Memory is important, but it is also ambiguous. Memory can be put to many uses. It can help us to prevent further wrongs or atrocities, but it can also lead us to perpetrate wrongs out of self-interest (say out of the desire to not be a victim again ourselves). So the first facet of memory that Volf emphasizes is that we must remember truthfully. This means honestly seeking as complete an understanding of events as possible, admitting the points of view of others than ourselves, and acknowledging the complexities that are often inherent in these situations. It is often easy in situations where we have been wronged to make out the perpetrator as the "evil" party and ourselves as the "good" or "innocent" party. But the facts often reveal a more complex picture. While the evil can still be named as such, there is often more to it, such as the fact that Captain G. was operating within a system that condoned and encouraged his behavior toward Volf and other suspects. A second important facet of our remembering is that it is to be in service of reconciliation. We are to strive to bring a full and accurate account of events to mind so that we can fully acknowledge the situation, along with the perperatator, and then offer forgiveness and grace to that person, and, when it is received, enter into a new and reconciled relationship with them, beyond the roles of perpetrator and victim, where the wrong is forgotten.

This brings us to the third major theme of Volf's book. Beyond memory, and beyond a certain type of remembering in service of grace, comes forgetting. We should strive toward and look forward to a grace-filled world in which wrongs are fully acknowledged and then forgotten. In light of Jesus' death on the cross, a death which dealt with all evil, we look forward in hope to a time when that grace will embrace our situation. Volf is careful to remind that this forgetting is always on the other side of acknowledgement, forgiveness, and reconciliation, but it is still an end. We should (though it is not easy) long for a time when perpetrator and victim can come together without those labels, when a new and reconcilied relationship has forgotten completely those earlier roles, and draws them together as friends and companions. This is Volf's vision of the life to come, on the other side of the final judgment, a life that we can begin to experience here and now through a drive for reconciliation (as opposed to retribution).

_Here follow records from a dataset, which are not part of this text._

crystal, symmetry, case, theory, remark, work function [eV], experimental value
pilsenite (Bi4Te3), R-3m, "(11-20) slab, slab thickness = 6.7 Å", PBE, -, 4.36, -
AISe, P4/nmm, "(100) slab, slab thickness = 3.9 Å", PBEsol+D3(BJ), -, 4.21, -
C49 TiSi2, Cmcm, "(001) surface, 5.3 Å film", PBE, -, 4.43, TiSi2 (Fddd): work function = 3.95 eV
tantalum trialuminide, -, "thin (100)-oriented layer, around 8 angstroms thick, outermost aluminum swapped out for indium", PBEsol, -, 4.17, -
Fe2Ni3, Immm, "(001) slab, slab thickness = 6.3 Å", PBE, -, 4.48, -
TaNbC, P3m1, "(11-20) slab, slab thickness = 4.7 Å", PBE, -, 3.58, -
ordered W0.5Mo0.5N, P-3m1, "(10-10) slab, slab thickness = 7.3 Å", PBEsol, -, 4.65, -
Mo, Im-3m, "(001) surface, 7.8 Å film", PBE, -, 3.96, "work function = 4.5 eV (single crystal, (001) face, thermionic emission)"
Y3ICl2, -, sheet, PBEsol, -, 4.57, -
TiNbN2, P-6m2, "(11-20) slab, slab thickness = 5.9 Å", PBE, -, 3.84, -
ZrCuSi2, P4/nmm, "(100) slab, slab thickness = 3.7 Å", WC, -, 4.54, -
dimagnesium plumbide, P-3m1, "(10-10) slab, slab thickness = 14.7 Å", r2SCAN, -, 3.70, -
ordered WSe0.25Te1.75, Pm, "2D slab, layer count 1", PBE+D3(BJ), -, 4.32, -
LaPd2Sb2, P4/nmm, "(100) slab, slab thickness = 7.0 Å", AM05, -, 3.88, -
MnP-type chromium(III) phosphide, Pnma, "(010) slab, slab thickness = 6.0 Å", PBEsol, doubtful, 4.57, -
ordered TiSi0.5Ge0.5, -, "thin (100)-oriented layer, roughly 7 angstroms thick, using the ordered phase's crystallographic axes, outermost titanium atoms replaced by platinum", PBEsol, -, 4.95, -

formula; space group; case; theory; result
cobalt monosilicide; Pnma; -; r2SCAN+rVV10; "average DOS within approximately ±0.4 eV of the Fermi level 0.292 states/eV per atom; spin polarization around the Fermi energy -6.24 %; largest local magnetic moment (spin contribution) 0.540 Bohr magnetons"
vanadium tantalum titanium carbide (V2TaTiC4); P2/c; +1.5% biaxial strain in the (100) plane; DFT (r2SCAN); "average DOS within approximately ±0.4 eV of the Fermi level 0.427 states/eV per atom; total energy per atom referenced to zero strain 8.627 meV per atom; mean in-plane normal stress in the tension-positive convention 9.242 GPa"
LaAl3C3; P63/mmc; -; DFT (PBE); average DOS within approximately ±0.4 eV of the Fermi level 0.168 states/eV per atom
Y-Al compound Y3Al2; P42/mnm; +2.4% uniaxial strain along [001]; DFT (PBEsol); average DOS within approximately ±0.4 eV of the Fermi level 1.193 states/eV per atom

{"formula": "TaCu6Al5", "sg": "Cmmm", "case": "under biaxial strain of +2.4% in the (001) plane", "xc": "r²SCAN", "unit-cell edge length a [Å]": 4.170, "cell parameter along the b axis [Å]": 12.82, "length of lattice vector c [Å]": 6.039, "theoretical density [g/cm³]": 7.172, "average distance from each atom to its closest neighbor [Å]": 2.522, "distance from tantalum to the closest atom in its first coordination shell [Å]": 2.676}
{"formula": "thortveitite-type Sc2Ge2O7", "sg": "C2/m", "case": "at 9 GPa", "xc": "HSE", "atomic volume [Å³ per atom]": 11.8}
{"formula": "ordered Mg0.125Hg0.875S0.5Se0.5", "sg": "P3m1", "case": "under biaxial strain of +2.4% in the (11-20) plane", "xc": "N12", "atomic volume [Å³ per atom]": 27.8}
{"formula": "UPdSb2", "sg": "P4/nmm", "case": "under biaxial strain of +3% in the (001) plane", "xc": "HSE", "calculated energy gap [eV]": 0.00}
{"formula": "Cs2Ca2PAs", "sg": "P21/m", "xc": "HSE", "E − E(P4mm ordering) [meV/atom]": -0.604}
{"formula": "Ga2PSb", "sg": "Pmc21", "xc": "HSE", "theoretical density [g/cm³]": 4.990, "average distance from each atom to its closest neighbor [Å]": 2.443, "unit-cell edge length a [Å]": 4.080, "cell parameter along the b axis [Å]": 7.083, "length of lattice vector c [Å]": 6.729, "mean Ga-site bond distance (CN = 4) [Å]": 2.513}
{"formula": "C2H6N10O2", "sg": "P-1", "case": "under biaxial strain of +1% in the (001) plane", "xc": "rVV10", "remark": "doubtful", "average electron effective mass [m0]": 4.57}
{"formula": "CsBe4Bi3", "sg": "P4/mmm", "xc": "SevenNet-0 (machine-learned potential)", "remark": "without LO-TO splitting", "highest Γ-point phonon frequency [1/cm]": 381}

Within mBEEF, a neutral Ra-on-Zr antisite in Ra2ZrSnO6 [Fm-3m] (40-atom cell) is found to have a net spin moment of the cell of 2 μB and a largest spin moment on one atom of 0.346 μB.
A (0001) slab of SnTe2 (tin ditelluride) [P-3m1, trigonal] (22.8 Å film) was studied in DFT (PBEsol), where its density of states within about 0.2 eV of the Fermi level equals 0.573 states/eV per atom.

Volf's End of Memory is an honest wrestling with the true nature of Christianity, the atonement, and grace. It helps paint a fuller picture of grace by looking beyond what grace means for me personally to a look at what grace should mean for my enemies, as well. He makes a convincing case for the importance of memory, a truthful and just type of memory, but then qualifies this memory as provisional. We instead look toward the end of memory, that time when all things will be made new, all wrongs remembered and then forgotten, and all eyes turned from past hurts to fulfillment and joy in Jesus Christ. It is a great and challenging vision of a grace-filled life. And is also a deep reflection what shapes our identity (hint: it's not our history, though that plays a role; who we are is ultimately grounded in God.)